Other sites you may consider worthy are Mr George (Pistols, punk and Automatics), The Coventry Theatre ( The Beatles, Laurel & Hardy, Pink Floyd, Jimi Hendrix). The Co-op Hall in Nuneaton saw the Beatles play there, The Eclipse nightclub that gave a legal rave. Horizon studios maybe, or how about The General Wolfe, once a major player in the city that hosted the likes of U2, Roy Harper and Robert Plant.

Then there is Coventry Cathedral and John & Yoko’s trip there in 1968.

As for ‘real people’, where bear in mind they must have passed on, the list is not huge. Lovers of British music hall may go for comedian Reg Dixon (I’m Proper Poorly), T E Dunville (a legend of a man earning £100 a week in the Victorian era). Hollywood star Dennis King, Leamington band leader Jack Payne, legendary drummers Bobbie Clarke, session ace Paul Brook or Prince Rimshot, John Bradbury.

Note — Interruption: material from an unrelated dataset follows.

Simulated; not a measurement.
{"formula": "CsNaPuCl6", "space_group": "P-31c", "property": "band gap", "method": {"name": "HSE06, without phonons or spin–orbit coupling", "program": "dft", "known_error": "We have no test on such magnets, and in our tests on four magnetic dioxides of actinides HSE06 missed the measured gap by 0.3 eV on average."}, "notes": ["The least direct gap is taken within one spin.", "Spin–orbit coupling, which is left out, splits a partly filled f shell, and may change this gap markedly.", "The remaining notes are on the crystal's structure and ground state.", "A partly filled 5f shell has several states in r²SCAN, and a calculation can end in one that is up to 0.1 eV per atom above the lowest, with another gap and another ranking of the magnetic orders.", "r²SCAN puts the filled 5f levels of plutonium too high and the empty ones too low, so the real gap may be much wider than r²SCAN's, as it was by 1.5 to 2 eV in our tests of three dioxides.", "r²SCAN+rVV10 can choose the wrong magnetic order, or give one to a crystal that really has none."], "caution": "The crystal's structure or ground state is in some doubt; see the notes after the results.", "structure": {"cell": {"a": 7.037, "c": 14.905}, "sites": [["Cs", "2b", 0, 0, 0], ["Na", "2c", "1/3", "2/3", 0.25], ["Pu", "2d", "2/3", "1/3", 0.25], ["Cl", "12i", 0.0173, 0.3783, 0.6497]], "relaxed_in": "r²SCAN+rVV10", "starting_structure": "a calculated one from the Alexandria database"}, "values": {"band_gap_eV": 2.98, "gap_type": "indirect", "least_direct_gap_eV": 3.02, "least_direct_gap_at": "M", "band_gap_with_spin_orbit_eV": null}, "ground_state": {"method": "r²SCAN+rVV10", "program": "dft", "energy_above_hull_meV_per_atom": 43, "band_gap_eV": 1.24, "band_gap_with_spin_orbit_eV": 1.35, "magnetic_order": "ferromagnetic", "kind_of_order_is_decided_in_this_method": false}, "notes_on_the_results": {"notes": ["Both edges belong to the majority spin.", "HSE06 with spin–orbit coupling isn't set up here for magnets. The change that the coupling makes in r²SCAN+rVV10 would leave a gap of 3.09 eV, but what it does to this partly filled shell there needn't hold in HSE06.", "The remaining notes are on the crystal's structure and ground state.", "The ground state's moments on plutonium are the spins alone, without the orbital moments that spin–orbit coupling brings. The real moments on plutonium, and their order, may be quite different, or they may vanish.", "The magnetic order is undecided, since the lowest states are too close to rank with confidence.", "A distortion to a lower symmetry strains the crystal by up to 2.0% and shifts atoms by up to 0.07 Å, which is averaged out in the structure that is given."]}, "run_times": {"this_property": ["HSE06 single point with band energies, 2 runs (18 atoms, 12 k-points, bands at 6 k-points, spin-polarised): 6.2 to 18 min each on 32 vCPUs.", "PBEsol+U single point, 2 runs (18 atoms, 6 k-points, spin-polarised): 30 to 37 s each on 4 vCPUs (Intel Xeon).", "PBEsol+U search for the lowest filling of the orbitals (18 atoms, 6 k-points, spin-polarised, light settings): 79 s on 4 vCPUs (Intel Xeon).", "Together these used 13 vCPU-hours."]}}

Maybe the first Coventry lady to release a record, Beverley Jones.

You may want to vote for the man who gave us The Moody Blues, Coventry’s own Tony Clarke, or clarinet ace and mega musician with The Reluctant Stereotypes, Steve Edgson, Squad man Gus Chambers will be also be a popular choice, I suspect.

So a lot to choose from there, here’s my top three:

At number 3. Matrix Ballroom, where The Beatles played in 62.

At number 2. Woodbine St Studios, Leamington, Where Ghost Town was recorded.

1. My number one is 104 Cedars Avenue, where Delia Derbyshire lived. I often say to our museum visitors, if Delia was alive now, I very much suspect she would be Dame Delia Derbyshire for her pioneering work in electronic music, especially for realizing The Doctor Who theme and bringing electronic music to the masses.

A Coventry road is soon to be named in her honour, and in May we at The Music Museum have a weekend of events to commemorate what would have been her 80th Birthday.

Her genius has been compared to that of Leonardo da Vinci, Archimedes and Isaac Newton. I think she is the only real contender. But there again, you may not.